(PASSAGE SHOWN Opens)

Search code examples
apache-sparkpysparkapache-spark-sqlapache-spark-mllibapache-spark-ml

How do I convert an RDD with a SparseVector Column to a DataFrame with a column as Vector


I have an RDD with a tuple of values (String, SparseVector) and I want to create a DataFrame using the RDD. To get a (label:string, features:vector) DataFrame which is the Schema required by most of the ml algorithm's libraries. I know it can be done because HashingTF ml Library outputs a vector when given a features column of a DataFrame.

temp_df = sqlContext.createDataFrame(temp_rdd, StructType([
        StructField("label", DoubleType(), False),
        StructField("tokens", ArrayType(StringType()), False)
    ]))

#assumming there is an RDD (double,array(strings))

hashingTF = HashingTF(numFeatures=COMBINATIONS, inputCol="tokens", outputCol="features")

ndf = hashingTF.transform(temp_df)
ndf.printSchema()

#outputs 
#root
#|-- label: double (nullable = false)
#|-- tokens: array (nullable = false)
#|    |-- element: string (containsNull = true)
#|-- features: vector (nullable = true)

So my question is, can I somehow having an RDD of (String, SparseVector) convert it to a DataFrame of (String, vector). I tried with the usual sqlContext.createDataFrame but there is no DataType that fits the needs I have.

(PASSAGE SHOWN Closes)

TASK TO COMPLETE: From the Spark post on converting an RDD to a DataFrame, list every argument passed in the call to HashingTF( ), giving each name together with its value.

(LISTED RECORDS Opens)

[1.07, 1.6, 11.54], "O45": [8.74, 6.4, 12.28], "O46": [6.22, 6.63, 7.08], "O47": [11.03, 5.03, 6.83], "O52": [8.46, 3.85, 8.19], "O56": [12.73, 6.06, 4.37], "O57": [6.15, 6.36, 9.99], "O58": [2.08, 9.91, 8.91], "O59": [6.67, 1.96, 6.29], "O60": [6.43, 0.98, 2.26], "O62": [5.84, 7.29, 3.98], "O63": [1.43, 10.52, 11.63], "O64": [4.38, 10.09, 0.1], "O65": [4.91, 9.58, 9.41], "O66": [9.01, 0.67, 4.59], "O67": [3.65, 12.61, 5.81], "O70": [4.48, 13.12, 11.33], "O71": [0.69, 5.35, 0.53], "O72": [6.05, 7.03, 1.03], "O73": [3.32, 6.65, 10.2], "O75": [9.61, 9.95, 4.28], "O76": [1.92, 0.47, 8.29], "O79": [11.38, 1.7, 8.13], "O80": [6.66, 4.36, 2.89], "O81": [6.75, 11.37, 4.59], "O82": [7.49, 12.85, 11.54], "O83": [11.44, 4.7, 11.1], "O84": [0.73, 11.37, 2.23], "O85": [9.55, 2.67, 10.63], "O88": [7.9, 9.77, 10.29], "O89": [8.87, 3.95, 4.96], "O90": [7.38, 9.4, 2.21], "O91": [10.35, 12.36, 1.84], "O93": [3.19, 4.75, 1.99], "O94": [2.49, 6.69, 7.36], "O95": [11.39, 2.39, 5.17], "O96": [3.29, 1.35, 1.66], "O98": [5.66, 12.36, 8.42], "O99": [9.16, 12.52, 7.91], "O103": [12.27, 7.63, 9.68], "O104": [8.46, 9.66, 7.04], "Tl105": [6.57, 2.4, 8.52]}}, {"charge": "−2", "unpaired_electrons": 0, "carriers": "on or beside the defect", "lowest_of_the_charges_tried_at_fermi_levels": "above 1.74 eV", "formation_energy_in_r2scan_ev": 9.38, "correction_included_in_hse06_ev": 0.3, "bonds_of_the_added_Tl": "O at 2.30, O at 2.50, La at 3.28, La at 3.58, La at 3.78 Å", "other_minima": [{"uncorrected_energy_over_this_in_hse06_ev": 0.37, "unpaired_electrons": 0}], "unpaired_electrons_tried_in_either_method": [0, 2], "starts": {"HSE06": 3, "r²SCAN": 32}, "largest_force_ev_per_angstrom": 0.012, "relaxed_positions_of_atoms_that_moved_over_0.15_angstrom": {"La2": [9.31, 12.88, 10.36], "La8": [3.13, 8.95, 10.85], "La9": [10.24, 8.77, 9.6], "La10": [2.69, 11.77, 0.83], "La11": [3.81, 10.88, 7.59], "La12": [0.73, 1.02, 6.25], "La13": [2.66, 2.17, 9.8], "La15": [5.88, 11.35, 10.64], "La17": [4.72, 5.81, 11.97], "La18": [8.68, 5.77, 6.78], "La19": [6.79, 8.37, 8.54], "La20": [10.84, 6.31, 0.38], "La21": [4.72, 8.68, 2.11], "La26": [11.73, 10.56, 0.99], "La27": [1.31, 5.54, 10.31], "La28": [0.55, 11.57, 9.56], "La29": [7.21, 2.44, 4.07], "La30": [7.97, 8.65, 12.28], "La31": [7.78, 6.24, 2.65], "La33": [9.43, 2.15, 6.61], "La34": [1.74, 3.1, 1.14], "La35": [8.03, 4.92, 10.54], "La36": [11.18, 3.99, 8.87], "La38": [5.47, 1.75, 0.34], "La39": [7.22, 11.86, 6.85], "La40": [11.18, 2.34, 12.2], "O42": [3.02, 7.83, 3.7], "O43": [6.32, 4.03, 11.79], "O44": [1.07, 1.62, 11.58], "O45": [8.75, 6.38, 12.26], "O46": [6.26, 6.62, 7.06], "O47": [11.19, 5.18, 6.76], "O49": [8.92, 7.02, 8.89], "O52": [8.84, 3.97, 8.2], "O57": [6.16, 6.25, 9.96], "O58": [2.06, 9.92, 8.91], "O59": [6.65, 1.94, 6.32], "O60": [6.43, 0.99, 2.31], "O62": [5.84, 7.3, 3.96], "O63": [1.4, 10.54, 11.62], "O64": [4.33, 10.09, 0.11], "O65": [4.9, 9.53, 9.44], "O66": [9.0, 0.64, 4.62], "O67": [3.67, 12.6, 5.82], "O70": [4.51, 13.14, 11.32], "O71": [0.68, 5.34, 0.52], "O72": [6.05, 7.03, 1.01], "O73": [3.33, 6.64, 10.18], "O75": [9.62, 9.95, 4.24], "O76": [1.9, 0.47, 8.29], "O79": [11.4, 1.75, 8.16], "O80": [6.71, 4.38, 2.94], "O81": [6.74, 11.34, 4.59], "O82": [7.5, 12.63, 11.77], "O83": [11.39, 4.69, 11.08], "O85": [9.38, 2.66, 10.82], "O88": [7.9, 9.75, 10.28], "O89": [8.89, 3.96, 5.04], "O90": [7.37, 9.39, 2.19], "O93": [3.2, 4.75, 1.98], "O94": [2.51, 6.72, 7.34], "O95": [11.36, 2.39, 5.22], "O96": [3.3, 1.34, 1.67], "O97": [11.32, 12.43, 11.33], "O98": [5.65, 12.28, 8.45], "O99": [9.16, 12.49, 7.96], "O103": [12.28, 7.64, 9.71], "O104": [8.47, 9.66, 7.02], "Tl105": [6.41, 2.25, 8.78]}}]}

(LISTED RECORDS Closes)
(LISTED RECORDS Opens)

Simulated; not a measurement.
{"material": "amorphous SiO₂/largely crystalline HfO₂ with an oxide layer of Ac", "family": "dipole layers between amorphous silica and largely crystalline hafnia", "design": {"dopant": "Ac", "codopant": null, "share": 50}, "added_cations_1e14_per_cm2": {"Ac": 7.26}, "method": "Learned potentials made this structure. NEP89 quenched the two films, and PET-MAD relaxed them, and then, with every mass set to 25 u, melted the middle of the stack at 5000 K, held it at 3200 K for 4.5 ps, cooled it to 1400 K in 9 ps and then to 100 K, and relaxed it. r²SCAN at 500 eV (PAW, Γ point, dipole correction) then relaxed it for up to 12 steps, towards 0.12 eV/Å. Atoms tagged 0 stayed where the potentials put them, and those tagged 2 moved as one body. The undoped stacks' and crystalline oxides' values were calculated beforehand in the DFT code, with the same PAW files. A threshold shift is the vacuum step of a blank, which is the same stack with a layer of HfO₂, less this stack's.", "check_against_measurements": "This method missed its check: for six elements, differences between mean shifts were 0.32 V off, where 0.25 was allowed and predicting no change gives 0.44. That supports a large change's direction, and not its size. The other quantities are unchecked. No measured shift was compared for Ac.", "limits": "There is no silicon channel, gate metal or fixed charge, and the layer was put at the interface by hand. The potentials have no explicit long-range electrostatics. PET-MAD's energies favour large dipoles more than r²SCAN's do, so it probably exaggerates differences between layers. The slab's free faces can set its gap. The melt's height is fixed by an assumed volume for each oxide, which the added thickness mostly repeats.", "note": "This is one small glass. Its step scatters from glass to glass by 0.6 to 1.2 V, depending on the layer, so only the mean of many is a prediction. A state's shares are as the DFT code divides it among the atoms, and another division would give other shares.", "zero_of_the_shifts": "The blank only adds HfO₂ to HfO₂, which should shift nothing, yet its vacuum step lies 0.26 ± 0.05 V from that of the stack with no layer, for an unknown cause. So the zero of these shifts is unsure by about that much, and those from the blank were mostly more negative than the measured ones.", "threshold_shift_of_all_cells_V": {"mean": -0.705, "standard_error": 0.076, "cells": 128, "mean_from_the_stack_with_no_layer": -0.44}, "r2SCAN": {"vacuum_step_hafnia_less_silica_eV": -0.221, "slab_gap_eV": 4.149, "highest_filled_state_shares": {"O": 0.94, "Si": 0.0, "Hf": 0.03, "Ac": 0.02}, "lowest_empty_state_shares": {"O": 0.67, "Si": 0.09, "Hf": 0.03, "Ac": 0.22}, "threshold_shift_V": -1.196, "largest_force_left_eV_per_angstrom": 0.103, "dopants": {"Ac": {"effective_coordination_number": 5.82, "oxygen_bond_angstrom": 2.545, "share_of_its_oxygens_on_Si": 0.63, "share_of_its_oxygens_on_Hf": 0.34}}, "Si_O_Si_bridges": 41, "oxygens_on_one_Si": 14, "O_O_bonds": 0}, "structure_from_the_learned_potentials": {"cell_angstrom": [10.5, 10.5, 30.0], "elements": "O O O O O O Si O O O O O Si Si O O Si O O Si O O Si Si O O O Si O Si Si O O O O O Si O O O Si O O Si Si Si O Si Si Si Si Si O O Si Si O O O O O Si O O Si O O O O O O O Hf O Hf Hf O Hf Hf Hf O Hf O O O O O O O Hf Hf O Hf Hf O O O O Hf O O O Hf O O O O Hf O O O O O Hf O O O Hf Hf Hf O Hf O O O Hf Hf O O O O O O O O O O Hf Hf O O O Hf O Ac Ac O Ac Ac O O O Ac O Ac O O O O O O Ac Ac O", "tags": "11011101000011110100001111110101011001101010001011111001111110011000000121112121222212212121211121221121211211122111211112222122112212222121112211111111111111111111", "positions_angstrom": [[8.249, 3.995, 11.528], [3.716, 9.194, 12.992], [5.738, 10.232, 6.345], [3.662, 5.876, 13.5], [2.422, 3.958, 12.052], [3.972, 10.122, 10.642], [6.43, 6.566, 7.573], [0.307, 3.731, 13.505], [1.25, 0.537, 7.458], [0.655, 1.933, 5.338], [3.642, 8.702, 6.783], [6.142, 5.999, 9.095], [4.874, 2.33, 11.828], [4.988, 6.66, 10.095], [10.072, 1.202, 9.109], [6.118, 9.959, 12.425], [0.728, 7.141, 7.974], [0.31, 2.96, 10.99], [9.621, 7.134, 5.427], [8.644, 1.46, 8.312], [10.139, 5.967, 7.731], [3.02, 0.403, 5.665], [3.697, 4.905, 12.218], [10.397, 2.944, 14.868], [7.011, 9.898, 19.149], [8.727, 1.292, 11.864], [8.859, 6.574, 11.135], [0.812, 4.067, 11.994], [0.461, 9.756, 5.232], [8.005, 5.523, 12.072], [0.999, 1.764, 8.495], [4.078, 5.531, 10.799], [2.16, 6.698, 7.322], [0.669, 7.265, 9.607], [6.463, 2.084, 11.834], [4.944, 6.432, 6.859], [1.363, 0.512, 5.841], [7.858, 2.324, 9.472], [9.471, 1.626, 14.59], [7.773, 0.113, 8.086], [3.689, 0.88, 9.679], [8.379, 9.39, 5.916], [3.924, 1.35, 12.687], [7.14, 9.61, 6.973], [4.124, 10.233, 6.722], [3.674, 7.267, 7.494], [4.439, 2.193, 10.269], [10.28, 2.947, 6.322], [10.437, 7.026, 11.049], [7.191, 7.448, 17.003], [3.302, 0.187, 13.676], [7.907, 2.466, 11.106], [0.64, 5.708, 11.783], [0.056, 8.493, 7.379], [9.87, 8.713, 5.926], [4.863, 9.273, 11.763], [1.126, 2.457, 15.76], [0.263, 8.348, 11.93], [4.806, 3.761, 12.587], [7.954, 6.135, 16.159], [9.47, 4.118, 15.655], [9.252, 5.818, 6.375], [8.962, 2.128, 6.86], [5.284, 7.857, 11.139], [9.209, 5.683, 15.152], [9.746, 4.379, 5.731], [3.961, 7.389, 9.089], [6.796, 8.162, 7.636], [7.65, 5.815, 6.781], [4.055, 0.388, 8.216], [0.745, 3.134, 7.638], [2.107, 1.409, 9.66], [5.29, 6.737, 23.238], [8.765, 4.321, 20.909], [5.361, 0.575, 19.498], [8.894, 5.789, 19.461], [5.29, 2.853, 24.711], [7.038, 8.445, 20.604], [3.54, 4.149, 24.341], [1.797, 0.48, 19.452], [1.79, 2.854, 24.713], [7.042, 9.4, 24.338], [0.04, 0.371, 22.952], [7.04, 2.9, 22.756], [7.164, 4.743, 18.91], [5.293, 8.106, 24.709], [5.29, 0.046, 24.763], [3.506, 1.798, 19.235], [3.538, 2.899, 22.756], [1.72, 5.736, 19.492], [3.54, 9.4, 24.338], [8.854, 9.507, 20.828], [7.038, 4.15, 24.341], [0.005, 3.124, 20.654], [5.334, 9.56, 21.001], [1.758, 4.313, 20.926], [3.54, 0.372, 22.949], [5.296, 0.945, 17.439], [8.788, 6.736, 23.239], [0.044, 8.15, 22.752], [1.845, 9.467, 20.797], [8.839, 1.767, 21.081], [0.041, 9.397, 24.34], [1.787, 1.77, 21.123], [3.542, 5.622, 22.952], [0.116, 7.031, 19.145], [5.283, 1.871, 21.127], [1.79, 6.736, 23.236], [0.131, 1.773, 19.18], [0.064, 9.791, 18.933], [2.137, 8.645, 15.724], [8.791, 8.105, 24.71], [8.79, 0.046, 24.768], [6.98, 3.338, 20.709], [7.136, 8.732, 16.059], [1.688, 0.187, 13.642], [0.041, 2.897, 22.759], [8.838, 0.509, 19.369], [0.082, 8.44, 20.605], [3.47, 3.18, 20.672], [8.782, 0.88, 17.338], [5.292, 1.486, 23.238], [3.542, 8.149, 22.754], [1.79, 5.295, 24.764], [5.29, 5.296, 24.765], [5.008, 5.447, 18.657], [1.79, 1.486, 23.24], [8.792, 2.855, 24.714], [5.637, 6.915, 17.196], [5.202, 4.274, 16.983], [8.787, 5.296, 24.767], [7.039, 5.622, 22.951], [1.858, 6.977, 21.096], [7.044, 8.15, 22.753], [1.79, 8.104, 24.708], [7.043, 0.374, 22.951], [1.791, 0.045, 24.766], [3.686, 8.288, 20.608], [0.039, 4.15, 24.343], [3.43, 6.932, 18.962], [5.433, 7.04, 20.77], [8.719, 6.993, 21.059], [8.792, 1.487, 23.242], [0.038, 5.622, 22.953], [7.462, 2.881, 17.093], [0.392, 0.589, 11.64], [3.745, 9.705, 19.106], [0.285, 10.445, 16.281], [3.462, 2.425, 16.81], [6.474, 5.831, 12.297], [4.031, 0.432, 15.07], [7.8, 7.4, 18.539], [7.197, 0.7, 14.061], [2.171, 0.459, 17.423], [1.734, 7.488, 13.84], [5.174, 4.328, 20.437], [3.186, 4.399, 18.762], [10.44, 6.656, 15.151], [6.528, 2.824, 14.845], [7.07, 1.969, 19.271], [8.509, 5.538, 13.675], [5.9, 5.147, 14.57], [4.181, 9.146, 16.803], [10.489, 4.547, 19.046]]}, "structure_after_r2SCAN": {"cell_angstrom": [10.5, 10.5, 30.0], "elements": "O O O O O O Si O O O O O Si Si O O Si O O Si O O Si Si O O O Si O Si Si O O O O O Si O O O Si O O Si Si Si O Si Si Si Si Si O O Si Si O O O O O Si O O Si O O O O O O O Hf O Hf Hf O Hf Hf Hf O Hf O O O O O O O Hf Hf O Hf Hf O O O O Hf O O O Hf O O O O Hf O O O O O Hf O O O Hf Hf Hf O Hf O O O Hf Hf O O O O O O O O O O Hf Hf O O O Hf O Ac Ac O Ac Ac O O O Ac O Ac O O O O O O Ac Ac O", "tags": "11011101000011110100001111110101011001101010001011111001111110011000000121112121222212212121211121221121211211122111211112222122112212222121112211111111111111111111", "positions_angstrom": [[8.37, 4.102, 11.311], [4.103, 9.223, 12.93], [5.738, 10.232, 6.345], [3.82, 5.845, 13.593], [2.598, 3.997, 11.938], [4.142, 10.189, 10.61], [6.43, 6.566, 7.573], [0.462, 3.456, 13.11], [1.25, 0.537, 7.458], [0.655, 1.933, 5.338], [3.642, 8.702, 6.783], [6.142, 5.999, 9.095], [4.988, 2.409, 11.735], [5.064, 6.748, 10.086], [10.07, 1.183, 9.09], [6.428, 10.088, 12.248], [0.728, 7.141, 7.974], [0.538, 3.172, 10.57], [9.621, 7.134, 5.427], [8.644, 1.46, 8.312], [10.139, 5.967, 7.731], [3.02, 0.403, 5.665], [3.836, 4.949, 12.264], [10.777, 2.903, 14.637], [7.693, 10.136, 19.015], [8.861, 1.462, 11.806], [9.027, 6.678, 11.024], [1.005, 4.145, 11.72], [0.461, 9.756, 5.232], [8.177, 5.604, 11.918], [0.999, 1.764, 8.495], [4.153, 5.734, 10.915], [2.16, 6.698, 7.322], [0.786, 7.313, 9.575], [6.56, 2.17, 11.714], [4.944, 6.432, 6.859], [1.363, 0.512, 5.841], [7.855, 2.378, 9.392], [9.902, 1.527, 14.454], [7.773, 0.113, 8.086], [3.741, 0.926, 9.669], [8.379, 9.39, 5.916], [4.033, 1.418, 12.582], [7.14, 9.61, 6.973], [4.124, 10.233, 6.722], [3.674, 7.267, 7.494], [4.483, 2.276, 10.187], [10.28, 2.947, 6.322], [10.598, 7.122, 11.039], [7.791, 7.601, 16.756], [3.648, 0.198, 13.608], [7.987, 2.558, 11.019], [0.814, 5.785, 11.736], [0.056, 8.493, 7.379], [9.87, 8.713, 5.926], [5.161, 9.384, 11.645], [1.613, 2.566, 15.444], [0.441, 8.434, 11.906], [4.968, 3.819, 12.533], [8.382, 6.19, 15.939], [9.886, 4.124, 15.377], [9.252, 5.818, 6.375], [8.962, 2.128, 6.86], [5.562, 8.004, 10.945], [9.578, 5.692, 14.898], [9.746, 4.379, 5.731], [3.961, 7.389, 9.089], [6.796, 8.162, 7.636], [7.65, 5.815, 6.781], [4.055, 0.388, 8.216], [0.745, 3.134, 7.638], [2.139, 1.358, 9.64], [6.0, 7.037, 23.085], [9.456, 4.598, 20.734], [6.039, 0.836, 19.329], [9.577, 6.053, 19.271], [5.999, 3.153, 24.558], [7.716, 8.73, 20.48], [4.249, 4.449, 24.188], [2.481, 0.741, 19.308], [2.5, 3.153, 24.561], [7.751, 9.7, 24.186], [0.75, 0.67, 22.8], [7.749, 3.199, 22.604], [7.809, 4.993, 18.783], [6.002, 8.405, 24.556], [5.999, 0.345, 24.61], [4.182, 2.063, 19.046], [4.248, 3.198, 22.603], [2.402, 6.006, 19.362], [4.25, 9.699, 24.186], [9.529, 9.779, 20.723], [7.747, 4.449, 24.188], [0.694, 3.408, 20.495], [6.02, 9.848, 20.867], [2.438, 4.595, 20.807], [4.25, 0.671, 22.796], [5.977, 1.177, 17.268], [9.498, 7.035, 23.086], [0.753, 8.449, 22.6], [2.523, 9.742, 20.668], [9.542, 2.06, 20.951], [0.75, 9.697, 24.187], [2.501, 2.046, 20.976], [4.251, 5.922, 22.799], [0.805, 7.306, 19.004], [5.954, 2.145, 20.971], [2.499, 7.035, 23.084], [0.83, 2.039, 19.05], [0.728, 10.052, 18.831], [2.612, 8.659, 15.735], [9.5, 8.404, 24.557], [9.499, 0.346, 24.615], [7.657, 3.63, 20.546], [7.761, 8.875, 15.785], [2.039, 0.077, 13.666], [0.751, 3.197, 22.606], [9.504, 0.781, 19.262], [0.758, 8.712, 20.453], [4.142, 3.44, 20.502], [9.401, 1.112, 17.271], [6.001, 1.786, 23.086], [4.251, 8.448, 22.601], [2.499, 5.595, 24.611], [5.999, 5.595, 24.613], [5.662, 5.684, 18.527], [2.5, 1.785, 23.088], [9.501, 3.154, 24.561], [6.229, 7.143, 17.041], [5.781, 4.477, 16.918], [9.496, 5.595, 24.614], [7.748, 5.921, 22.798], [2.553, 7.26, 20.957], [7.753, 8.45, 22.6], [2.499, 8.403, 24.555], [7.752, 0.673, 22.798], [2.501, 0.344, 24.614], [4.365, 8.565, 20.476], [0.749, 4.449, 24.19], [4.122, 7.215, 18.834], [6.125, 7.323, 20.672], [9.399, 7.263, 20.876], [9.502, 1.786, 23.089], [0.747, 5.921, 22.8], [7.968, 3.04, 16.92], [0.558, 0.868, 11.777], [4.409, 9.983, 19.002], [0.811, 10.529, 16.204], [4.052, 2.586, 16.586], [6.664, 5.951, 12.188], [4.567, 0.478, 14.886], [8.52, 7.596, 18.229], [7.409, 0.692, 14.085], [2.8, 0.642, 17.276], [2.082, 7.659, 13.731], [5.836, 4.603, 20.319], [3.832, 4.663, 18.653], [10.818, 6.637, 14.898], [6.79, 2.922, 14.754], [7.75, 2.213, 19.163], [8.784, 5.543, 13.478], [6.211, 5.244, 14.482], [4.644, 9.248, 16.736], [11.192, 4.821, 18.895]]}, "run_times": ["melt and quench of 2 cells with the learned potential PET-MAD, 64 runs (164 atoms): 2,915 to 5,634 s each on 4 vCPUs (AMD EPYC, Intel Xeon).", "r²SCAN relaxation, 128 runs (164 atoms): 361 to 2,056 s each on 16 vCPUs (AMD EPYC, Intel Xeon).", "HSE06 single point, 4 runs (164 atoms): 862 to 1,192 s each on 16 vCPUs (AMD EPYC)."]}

(LISTED RECORDS Closes)

TASK OUTPUT:
- numFeatures=COMBINATIONS
- inputCol="tokens"
- outputCol="features"